A turbine’s capacity, Bertolini said, is defined according to the quantity of energy it generates in optimal conditions —when the wind is blowing sufficiently, but not so much as to impede the turbine’s operation. The total of all turbine capacity on Jeju is 80.5 megawatts, Boo said, and the turbines owned by the provincial government collectively have a capacity of 13 MW. The private farms, which account for the remainder, are the Samdal Wind Farm, owned by Hanshin Energy; and the Hankyung Phase 1 & 2 Wind Farms and the Sungsan Wind Farm, all owned by the Korea Southern Power Co, or Kospo. Boo said that the Samdal farm has 11 turbines, with a collective capacity of 33 MW, Hankyung Phase 1 has four turbines, representing 6 MW, Phase 2 has five turbines, collectively at 15 MW, and Sungsan has six turbines totaling 12 MW.

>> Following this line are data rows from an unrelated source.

Neural-network predictions for materials that may not exist

| crystal | method | remark | work of separation W_sep [J/m2] |
|---|---|---|---|
| cubic FeRh(110) on hexagonal WS2(0001) | ML-r2SCAN+rVV10 | this method failed a lab check | 1.09 |
| Fm-3m NiSi2(111) on Ibam SiS2(100) | ML-r2SCAN+rVV10 | this method failed a lab check | 0.20 |
| P4/mmm BaNb7O9(001) on P63/mmc Pm(0001) | ML-r2SCAN+rVV10 | this method failed a lab check | 2.14 |
| tetragonal ZnSnP2(110) on monoclinic Cu2SiSe3(010) | ML-r2SCAN+rVV10 | this method failed a lab check | 1.55 |
| L21 Co2FeAl(100) on mullite-type Bi2Al4O9(010) | ML-r2SCAN+rVV10 | this method failed a lab check | 1.28 |
| hexagonal BeO(10-10) on orthorhombic FeSe2(101) | ML-r2SCAN+rVV10 | this method failed a lab check | 0.47 |
| C49 ZrSi2(010) on tetragonal TiAl3(001) | ML-r2SCAN+rVV10 | this method failed a lab check | 4.14 |
| P4/nmm PbBrF(001) on I-42d CuAlTe2(001) | ML-r2SCAN+rVV10 | this method failed a lab check | 0.18 |
| cubic ZnS(110) on benitoite-type BaTiSi3O9(11-20) | ML-r2SCAN+rVV10 | this method failed a lab check | 0.69 |
| tetragonal SrHBr(001) on hexagonal Hf5Si3(10-10) | ML-r2SCAN+rVV10 | this method failed a lab check | 0.91 |
| orthorhombic Hf3AlN(001) on orthorhombic Te2SO7(010) | ML-r2SCAN+rVV10 | this method failed a lab check | 2.15 |
| Pm-3m Pd3Sn(100) on P63/mmc Ru(10-10), fit 2 | ML-r2SCAN+rVV10 | this method failed a lab check | 4.39 |
| P4/nmm BaHCl(001) on I41md NbP(001) | ML-r2SCAN+rVV10 | this method failed a lab check | 1.21 |
| bcc Ta(110) on hexagonal ZnO(10-10) | ML-r2SCAN+rVV10 | this method failed a lab check | 2.86 |
| cubic ScB12(110) on tetragonal ZnGa2Te4(100) | ML-r2SCAN+rVV10 | this method failed a lab check | 1.07 |
| cubic BeSe(100) on layered antiperovskite Na4OI2(001) | ML-r2SCAN+rVV10 | this method failed a lab check | 0.39 |
| cubic TiW(110) [bcc (110)] on orthorhombic RuAs2(001) | ML-r2SCAN+rVV10 | this method failed a lab check | 4.29 |
| A-type Nd2O3(0001) on rhombohedral AlF3(10-14), lattice match 2 | ML-r2SCAN+rVV10 | this method failed a lab check | 1.51 |
| I4/mmm Ba2ZnN2(001) on I4/mmm BaO2(001) | ML-r2SCAN+rVV10 | this method failed a lab check | 0.77 |
| Pnma ZrPtGe(001) on F-43m AlP(110) | ML-r2SCAN+rVV10 | this method failed a lab check | 2.01 |
| hexagonal Ti2AlC(0001) on cubic ScF3(110) | ML-r2SCAN+rVV10 | this method failed a lab check | 1.77 |
| Cmcm YGe3(010) on R-3m MgCN2(01-12) | ML-r2SCAN+rVV10 | this method failed a lab check | 0.82 |
| rhombohedral MgCN2(11-20) on tetragonal MnF2(101) | ML-r2SCAN+rVV10 | this method failed a lab check | 0.90 |
| hexagonal Nb2AlC(0001) on α-SrTa2O6(101) | ML-r2SCAN+rVV10 | this method failed a lab check | 1.48 |
| Fdd2 PtF4(010) on Fd-3m HfMo2(111) | ML-r2SCAN+rVV10 | this method failed a lab check | 5.86 |
| P42/nmc HgI2(001) on I23 Bi12GeO20(100) | ML-r2SCAN+rVV10 | this method failed a lab check | 0.24 |
| monoclinic Y2MoO6(100) on hexagonal Sr(0001) | ML-r2SCAN+rVV10 | this method failed a lab check | 1.95 |
| hexagonal SrPd5(11-21) on cubic La(100) | ML-r2SCAN+rVV10 | this method failed a lab check | 3.60 |
| tetragonal AgGaS2(101) on tetragonal MgF2(110) | ML-r2SCAN+rVV10 | this method failed a lab check | 0.44 |
| hexagonal Nb3Te4(10-10) on tetragonal ZnGa2S4(100) | ML-r2SCAN+rVV10 | this method failed a lab check | 0.90 |
| bcc Li(110) on fluorite-type NiSi2(110) | ML-r2SCAN+rVV10 | this method failed a lab check | 2.11 |
| orthorhombic Sr2In2O5(100) on tetragonal Bi2O2Se(112) | ML-r2SCAN+rVV10 | this method failed a lab check | 1.64 |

Bertolini said that the difference between a turbine’s capacity and the amount of energy it will actually generate is usually significant, and that a turbine will typically produce about 30 percent of its capacity —according to such variables as the time of year, location and maintenance of the turbine.
According to its Web site, the government of Jeju first established plans for the commercial development of wind power in 1995, and then in August 1998 two turbines were set up in Haengwon for commercial operation. These were Korea’s first. The wind farm grew to consist of 15 turbines, bearing a price tag of 20.3 billion won, paid for jointly by the national government (15.6 billion won), a local government grant (4.3 billion won) and private investments (totaling 400 million won). From its start date until the end of 2003, more than 3.6 billion won in profit had been amassed from the operation.
▲ Photo by Chris Moule
As Jeju, well-known domestically for its abundant wind, increasingly involves itself in wind technology, different avenues of business and trade become available. Not only the use of wind technology, but also its manufacture, is coming within the scope of Jeju’s affairs. One crucial step in the production of wind technology, Boo said, is certification. He said there are few areas in the world where certification can be obtained and the process is expensive but certified products are necessary for many things, including ensuring safety and other standards, as well as export opportunities. Korea, having lacked such certification in the past, has relied on other manufacturers, he said, such as Danish company Vestas. Recently however, some Korean manufacturers have obtained certification. One such is Unison, which received certification two years ago and is now exporting wind turbines, Boo said.
Another step in the same direction includes the establishment of a renew-able energy testing complex at Jeju’s Gimnyeong, Boo said. This test site will be used to measure Korean manufacturers’ wind technology as an aid to the certification process. Boo said that having a test site at Gimnyeong would be advantageous for two reasons.
Manufacturers can avoid the cost of shipping products overseas for testing, and Gimnyeong’s almost constant wind is ideal for such testing.
Not only Unison but fellow Korean companies HanJin and Hyosung have obtained certification for wind-turbines, and these companies will play, Boo said, a large role in shaping Jeju’s landscape in the near future. Residents of the island can expect to see, by the end of 2010, 13 more turbines with a total capacity of 15 MW. HanJin is constructing seven turbines, while Unison and Hyosung are to make three each. Boo said these turbines will all be owned and run by the Jeju provincial government.
Further plans include an offshore wind farm consisting of 10 turbines with a total capacity of 30 MW, as well as another three smaller farms. No completion dates for these farms have been established yet.